In a generic library, the operator * is defined between two concepts

for which multiplication makes sense, i.e., a scalar times a scalar,

a scalar times a member of a vector space, a linear operator times a

member of a vector space.

So, if you have some particular types, the meaning of the operator *

between those types depends on the manner in which those types model

the concepts for which * is defined.

For instance, a vector<vector<double>> could be a row matrix, a

column matrix, a diagonal matrix, a banded matrix, etc. Each of

these different interpretations of that type (different ways the type

can model the concept) will have different interpretations of the

multiply operator.

I think it is very important to keep the mathematical concepts and

the concrete implementations distinct from each other.

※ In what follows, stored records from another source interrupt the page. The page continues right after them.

First-principles data

calcium zirconium carbide (CaZrC4) (space group P-1, triclinic) / DFT-LDA / density of states within about 0.4 eV of the Fermi energy: 0.231 states/eV per atom
hafnium nickel silicide (HfNiSi2) (space group Pmn2_1, orthorhombic), (001) plane strained biaxially by +1.5% / r²SCAN / density of states within about 0.2 eV of the Fermi energy: 0.281 states/eV per atom
Cd2Mn3O8 (space group C2/m) / WC / net magnetic moment μ: 0.69 μB per atom
TiSiC2 (space group P3m1, trigonal) / PET-OMat-S (machine-learned potential) / atomic volume: 11.9 A^3/atom
ordered GaP0.75Sb0.25 (space group R3m, rhombohedral), in the In4P3Sb lattice / GGA-PBEsol / mean nearest-neighbour distance: 2.544 Å / avg. NN distance at the Ga site (4 neighbors): 2.618 Å
Mg3ZnSi2O8 (space group R-3m), +1.6% biaxial strain in the (0001) plane / HSE06@PBE / calculated lowest direct band-gap energy E_dir: 5.114 eV
zinc oxide (space group F-43m, cubic) / B3LYP / calculated Eg: 2.36 eV; vs lab value: band gap 3.27 eV (zinc blende)
ordered Ta1.5Nb1.5C2 (space group P3m1, trigonal) / GGA-PBEsol (remark: doubtful: it includes the strain energy of another functional's geometry) / ΔEf: -0.65 eV per atom
anhydrite (CaSO4) (space group Cmcm), -3% biaxial strain in the (010) plane / GGA-PBEsol / wavenumber of the lowest-lying optical phonon at the Brillouin zone centre (negative if imaginary): 46.22 cm⁻¹ / mean clamped-ion dielectric constant: 2.803 / directionally averaged long-wavelength refractive index: 1.674; vs lab value: unstrained CaSO4 (Cmcm): refractive index 1.576 (at 589 nm); unstrained CaSO4 (anhydrite, Cmcm): electronic permittivity 2.5 (polycrystal, at optical frequencies)
neodymium zinc oxide (Nd2ZnO4) (space group I4/mmm, tetragonal) / GGA-PBE / net magnetic moment μ: 0.87 μB per atom
ordered Ni2Ge0.75Si0.25 (space group Imm2, orthorhombic), pressurized to 12 GPa / GGA-PBE / density of states within about 0.4 eV of the Fermi energy: 0.499 states/eV per atom
CuAu-ordered Ga0.5Al0.5N, (001) plane strained biaxially by +2% / vdW-DF / atomic volume: 11.8 A^3/atom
{"formula": "TiAu4", "sg": "Pnma", "case": "+1.5% biaxial strain in the (001) plane, other dimensions held", "xc": "HSE06", "DOS within ~0.4 eV of EF [states/eV per atom]": 0.322, "E_strain [meV/atom]": 7.994, "average in-plane stress (tensile positive) [GPa]": 4.835}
First-principles data

formula, symmetry, theory, lattice constant a [Å], lattice constant b [Å], lattice constant c [Å]
TiVGe4, F222, r²SCAN, 4.933, 8.509, 8.651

Simulation summary

r2SCAN+rVV10 gives orthorhombic LaYO3(001) on top of SiC(110) [F-43m] a work of separation W_sep of 2.42 J/m2, a shortest nearest-neighbor distance across the interface of 1.66 Å and an interface dipole potential step ΔV of -2.28 eV.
Computed values

Pd2Ni4ZnCd5 (I4/mmm) (at 6 GPa) was studied in optB88-vdW, where its calculated band gap equals 0.0 eV.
With derived from a calculation of effective masses (r2SCAN on HSE06's structure, without spin-orbit coupling), we obtain for K3TlF4 (I4/mmm, #139) a ratio of the heavier carrier's mean mass to the lighter one's in r2SCAN of 1.14. Calculations on LuBr3 (R-3) with derived from a calculation of effective masses (r2SCAN on HSE06+D3's structure, without spin-orbit coupling) yield a ratio of the heavier carrier's mean mass to the lighter one's in r2SCAN of 1.16.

First-principles data

[r2SCAN+SOC] Y3C2 in P-3m1, No. 164: density of electronic states g(E) within roughly 0.2 eV on either side of the Fermi level = 0.325 states/eV per atom
[AM05+U+SOC] PdSiSO2 in Pmma, at 4 GPa: density of electronic states g(E) within roughly 0.2 eV on either side of the Fermi level = 0.099 states/eV per atom
[HSE] CoAgTe4 in P2/m, at 0.5 GPa: density of electronic states g(E) within roughly 0.2 eV on either side of the Fermi level = 0.279 states/eV per atom
[r²SCAN] IrTi in Cmcm, No. 63, on the lattice of VIr: density of electronic states g(E) within roughly 0.2 eV on either side of the Fermi level = 0.725 states/eV per atom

Calculated properties

Task: estimate the HSE06 on r2SCAN geometries result for a Ga atom (bonded to 4 O at 1.84 to 1.85 Å) (the higher in coupling of 2 such) in amorphous InGaZnO4 (cooled at 270 K/ps) (defect-free, quenched sample 6) (remark: such values missed their lab check; a learned potential made the glass).
Answer: ⁷¹Ga QCC (C_Q) 19.5 MHz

First-principles data

guanajuatite (Bi2Se3) / HSE06 + SOC / intrinsic electron or hole concentration at 600 K 1.1e+16 cm⁻³ / intrinsic electron or hole concentration at 900 K 5.3e+17 cm⁻³
half-Heusler LaPdBi, conduction-band electrons / HSE06 + SOC / thermoelectric power (TEP) at 900 K with doping of 1e+18 per cubic centimetre -14 μV/K / thermoelectric power (TEP) at 900 K with doping of 1e+19 per cubic centimetre -65 μV/K / thermoelectric power (TEP) at 900 K with doping of 1e+20 per cubic centimetre -255 μV/K / thermoelectric power (TEP) at 900 K with doping of 1e+21 per cubic centimetre -121 μV/K
BaCu2O2 (I4_1/amd, No. 141) / r²SCAN / constant-volume specific heat (Cv, 298 K) 0.360 J/(g K)
SrAs2O6 (P-31m, No. 162), conduction-band electrons / HSE06 + SOC / thermoelectric power (TEP) at 300 K with doping of 1e+18 per cubic centimetre -394 μV/K / thermoelectric power (TEP) at 300 K with doping of 1e+19 per cubic centimetre -204 μV/K / thermoelectric power (TEP) at 300 K with doping of 1e+20 per cubic centimetre -64 μV/K
Cu2MoTe4 (I-42m, No. 121), hole transport / HSE06 + SOC / largest ratio of power factor to scattering time at 300 K 5.6 ×10¹⁰ W/(m K² s) / largest ratio of power factor to scattering time at 600 K 17 ×10¹⁰ W/(m K² s) / largest ratio of power factor to scattering time at 900 K 32 ×10¹⁰ W/(m K² s)
Cs3PuO4(OH)2·3H2O (C2/c, No. 15) / r²SCAN / average on-site force constant of Cs 37 N/m / average on-site force constant of Pu 899 N/m / average on-site force constant of O 324 N/m / average on-site force constant of H 250 N/m
PdCrSbO6 (P4_2nm, No. 102) / r2SCAN+U / u_rms of O along c at 298 K 0.059 Å / root-mean-square displacement of oxygen perpendicular to the c axis at 298 K 0.082 Å
TlMnF4·H2O (C2/c) / r2SCAN+U and HSE06 / frequency of the strongest IR mode 3575 cm-1 / integrated molar absorption coefficient of the strongest IR band 1221 km/mol / total integrated IR intensity 4558 km/mol / maximum polar-mode LO frequency ωLO 3605 cm-1
Ba3OS2 (P-3m1, No. 164) / r2SCAN+rVV10 (remark: without LO-TO splitting) / highest Γ-point phonon frequency 303 cm-1
KYbSe2 (R-3m, No. 166) / r2SCAN+rVV10 / minimum Yb–Se interatomic distance 2.85 Å / minimum K–Se interatomic distance 3.27 Å
Na3LiP2O7 (C222_1, No. 20) / r²SCAN / sodium phonon band centre 178 cm-1 / lithium phonon band centre 436 cm-1 / phosphorus phonon band centre 638 cm-1 / oxygen phonon band centre 501 cm-1
Hf2SeS3 (P-3m1), holes / HSE06 + SOC / thermoelectric power (TEP) at 300 K with doping of 1e+18 per cubic centimetre 560 μV/K / thermoelectric power (TEP) at 300 K with doping of 1e+19 per cubic centimetre 363 μV/K / thermoelectric power (TEP) at 300 K with doping of 1e+20 per cubic centimetre 178 μV/K / thermoelectric power (TEP) at 300 K with doping of 1e+21 per cubic centimetre 43 μV/K
ordered GeSe0.5S0.5 (P2_1/m, No. 11), at 300 K / r2SCAN+rVV10 / phonon frequency below which 50% of the heat is carried 52 cm-1 / phonon frequency below which 90% of the heat is carried 110 cm-1
Ag2BeGeSe4 (I-4, No. 82), conduction-band electrons / r2SCAN + SOC / largest ratio of power factor to scattering time at 300 K 4.4 ×10¹⁰ W/(m K² s) / largest ratio of power factor to scattering time at 600 K 13 ×10¹⁰ W/(m K² s) / largest ratio of power factor to scattering time at 900 K 23 ×10¹⁰ W/(m K² s)
SrIrTeO6 (P312) / r²SCAN / dν/dP of the highest-wavenumber mode 5.1 cm-1/GPa / Grueneisen coefficient of the highest-lying vibrational mode 0.70 / γ_min for phonon modes with ω ≥ 50 cm-1 -0.05 / elastic bulk modulus 94 GPa
2H-WS2 / r2SCAN+rVV10 (remark: without LO-TO splitting) / highest Γ-point phonon frequency 442 cm-1; vs experiment: highest zone-centre phonon = 438.3 cm⁻¹ (powder, 300 K, infrared reflectance)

* trigonal Ga2Rh3Ni [P-3m1], (11-20) facet, Ga2Rh3Ni termination above Ga2Rh3Ni: DFT-r2SCAN vertical relaxation of surface rhodium (negative towards the centre of the slab) -0.09 angstrom, vertical relaxation of surface gallium (negative towards the centre of the slab) 0.08 angstrom, vertical relaxation of surface nickel (negative towards the centre of the slab) -0.01 angstrom
* orthorhombic InPd2 [Pnma], (100) facet, Pd termination above Pd and In: DFT-r2SCAN vertical relaxation of surface palladium (negative towards the centre of the slab) -0.23 angstrom
* orthorhombic Ga3Co5 [Cmmm], (110) facet, half a plane of CoGa termination above CoGa and 2 Co: DFT-r2SCAN vertical relaxation of surface cobalt (negative towards the centre of the slab) -0.28 angstrom, vertical relaxation of surface gallium (negative towards the centre of the slab) -0.04 angstrom
* MgTa2S4 [Imm2], (010) surface, ending in half a plane of Mg over 2 S: DFT-r2SCAN vertical relaxation of surface magnesium (negative towards the centre of the slab) -0.17 angstrom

DFT results

Crystal	Case	Method	Remark	⁷¹Ga quadrupole coupling constant (C_Q) [MHz]
amorphous InGaZnO4 of low density (4.75 g/cm³)	Ga atom (bonded to 4 O; 3.83 Å from the defect) at interstitial H (charge -1; as a hydroxyl; nearest metals Ga at 2.4 Å, In at 2.5 Å, Zn at 2.7 Å, In at 2.9 Å and In at 3.0 Å)	LAK on r²SCAN geometries	such values missed their lab check; a learned potential made the glass; metals trap two of the electrons, and in HSE06 such forms are almost never as stable as charge +1; the sign means little, as η is near 1	-12.8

crystal & space group & system & functional & remark & result \\
\hline
lithium nitrate & R-3c & +0.75% strain applied along the [11-20] axis & mBJ & - & theoretical band gap Eg 5.04 eV \\
MnFe3 & Pm-3m & - & GGA-PBEsol & doubtful & average volume per atom 10.0 A^3/atom \\
Sn3S2Se4 & P-3m1 & - & PET-OMat-S+D3(BJ) (machine-learned potential) & - & formation energy from the elements -0.43 eV per atom \\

On Jan 17, 2006, at 4:15 AM, Karl Meerbergen wrote:

> Hi,

>

> Here is a question about nested vectors.

>

> Suppose I have

> vector< vector< double > > v ;

> vector< double > w ;

> double d ;

>

> d*v : scalar times vector;

> trans(w)*w: dot product of vector of vector with vector of vector:

> sum_i

> trans(w[i])*w[i]

> trans(v)*v: dot product of vector with vector: sum_i v[i]*v[i]

>

> How should trans(v)*w be interpreted?

> * result is a vector<double> which is the sum: sum_i v[i]*w[i] ?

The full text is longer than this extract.